A wavelet transform works by transforming a signal from time domain
into a joint time-scale domain, meaning the wavelet coefficients are two
dimentional. If the desired signal is
to be compressed, the coefficient values and their position in time must be
encoded. If the signal is an image,
such as the fingerprint images, the position in time is expressed better as a
position in space. After the image is
transformed by wavelets, it can be represented by ‘trees’ because of the many
samplings that are done in the transform.
Each coefficient in a low level can be thought of as having four
descendants in the next higher level. A
type of tree structure is formed because every coefficient has four other
coefficients attached to it, as seen below in Figure 10.
Figure 10. The relation between wavelet coefficients on different levels.

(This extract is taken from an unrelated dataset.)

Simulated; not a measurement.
{"formula": "PaGeO4Br", "space_group": "C2/m", "property": "orbital make-up of the electronic states", "method": {"name": "r²SCAN, with Löwdin's projections of the states", "program": "our DFT code", "known_error": "In our tests on 61 crystals, our DFT code and VASP agreed within 0.05 eV on a centre and 1 point on a share nine times in ten, but another choice of orbitals often changes a share by 10 to 60% of itself, and typically moves a centre by 0.1 eV, or by 0.3 for an early metal's d and 0.7 for a metal's p."}, "notes": ["Our DFT code projects the states on free atoms' orbitals, made orthogonal by Löwdin's method, and our own script averages over energy, so counts and shares are approximate.", "A shell's centre is the mean energy of the middle 80% of its filled states, over all its element's atoms, and its marks are the means around their 10% and 90% points. Its count includes its share of the bonds, so a formally empty shell has one too.", "What a shell has below the lowest energy that is counted, as in the 2s bands of N, O and F, is left out, so its count can be short.", "Energies are from the valence-band top, and states are counted down to −12 eV, or −17 for Ge 4s. A shell may have gaps between its marks, so its centre is a mean and needn't be a level. Weight in a distant band can pull a mark far out, and the centre too.", "In reality the 5f states of Pa are much changed by spin–orbit coupling and by correlation, which are left out, so their figures are only a rough guide.", "The shares of the highest filled and the lowest empty state are means over any states that are degenerate with them. Those within 0.3 eV can differ, since a flatter band nearby can outweigh that state.", "The rest of the states lies in shells that aren't named, such as most elements' outer s, or in no orbital, as between the atoms. Most metals' empty p shells aren't projected on, so their neighbours' counts and shares take in part of that weight.", "The d shell of Pa is wide enough to take in part of the neighbours' states, so its weight in the filled states can be too high.", "These states are calculated without spin–orbit coupling, which would split Br 4p.", "The remaining notes are on the crystal's structure and ground state.", "Few compounds of Pa have been made, so a missing competing phase is likelier than usual.", "Where empty 5f levels set the gap, that in r²SCAN can be far narrower than a hybrid functional's, and we haven't tested it against measurement.", "With spin–orbit coupling a gap in r²SCAN is usually too narrow, so it needn't be nearer the real one than the gap without."], "values": {"filled_shells": {"Pa 6d": {"electrons_per_atom": 1.6, "centre_eV": -4.16, "lower_mark_eV": -6.3, "upper_mark_eV": -2.1}, "Pa 5f": {"electrons_per_atom": 1.4, "centre_eV": -2.92, "lower_mark_eV": -5.4, "upper_mark_eV": -1.3}, "Ge 4s": {"electrons_per_atom": 0.5, "centre_eV": -7.93, "lower_mark_eV": -10.5, "upper_mark_eV": -6.9}, "Ge 4p": {"electrons_per_atom": 0.9, "centre_eV": -5.11, "lower_mark_eV": -5.8, "upper_mark_eV": -3.3}, "O 2p": {"electrons_per_atom": 4.7, "centre_eV": -3.42, "lower_mark_eV": -6.1, "upper_mark_eV": -1.8}, "Br 4p": {"electrons_per_atom": 5.2, "centre_eV": -1.39, "lower_mark_eV": -3.2, "upper_mark_eV": -0.5}}, "shares_within_0.3_eV_of_the_valence_band_top_percent": {"Br 4p": 85, "Pa 5f": 7, "Pa 6d": 3, "O 2p": 2, "the rest": 2}, "shares_within_0.3_eV_of_the_conduction_band_bottom_percent": {"Pa 5f": 93, "O 2p": 3, "Pa 6d": 1, "Br 4p": 1, "Ge 4s": 1, "the rest": 1}, "shares_of_the_highest_filled_state_percent": {"Br 4p": 83, "Pa 5f": 9, "Pa 6d": 3, "O 2p": 2, "the rest": 2}, "shares_of_the_lowest_empty_state_percent": {"Pa 5f": 96, "Ge 4s": 1, "Pa 6d": 1, "O 2p": 1, "the rest": 1}}, "structure": {"cell": {"a": 10.325, "b": 6.893, "c": 6.799, "beta": 106.71}, "sites": [["Pa", "4i", 0.249, 0, 0.1462], ["Ge", "4i", 0.365, 0, 0.731], ["O", "4i", 0.2957, 0, 0.4667], ["O", "4i", 0.46, 0, 0.2057], ["O", "8j", 0.1989, 0.3095, 0.1483], ["Br", "4i", 0.0137, 0, 0.7587]], "relaxed_in": "r²SCAN", "starting_structure": "a calculated one from the Alexandria database"}, "ground_state": {"method": "r²SCAN", "program": "our DFT code", "energy_above_hull_meV_per_atom": 64, "magnetic_order": "none"}, "run_times": {"this_property": ["Our DFT code, r²SCAN single point with density of states (14 atoms, 100 k-points, 900-point k-mesh for the density of states): 67 s on 16 vCPUs (Intel Xeon)."]}}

A zerotree is a tree similar
to the one in Figure 10, in which all of the nodes are equal to or smaller than
the one above it. The tree is coded
with a single symbol and recomposed by the decoder as a tree filled with zeros. This zerotree takes advantage of the fact
that all the wavelet coefficients will be zero if in a certain area of the
image, there are no sharp edges.
After these steps, but
before the compressed data is saved, all the floating numbers must be converted
into integers in a method called quantization.
Since the human eye sees according to a logarithmic scale, the error
margin is very small when approximating small coefficients, but large when
approximating large coefficients. Once
the floating numbers have been converted into integers, entropy coding is
done. Entropy coding takes advantage of
the fact that a single number can represent many zeros. To make entropy coding even more effective,
a variable bit rate per scale is used to give more importance to larger
coefficients and less importance to small scale coefficients. This process proves to be a very effective
tool in fingerprint compression because it allows more data to be sent over a
modem or stored electronically. The
entire FBI method can be described by the schematic shown in Figure 11.
Figure 11. FBI process for compressing and decompressing images.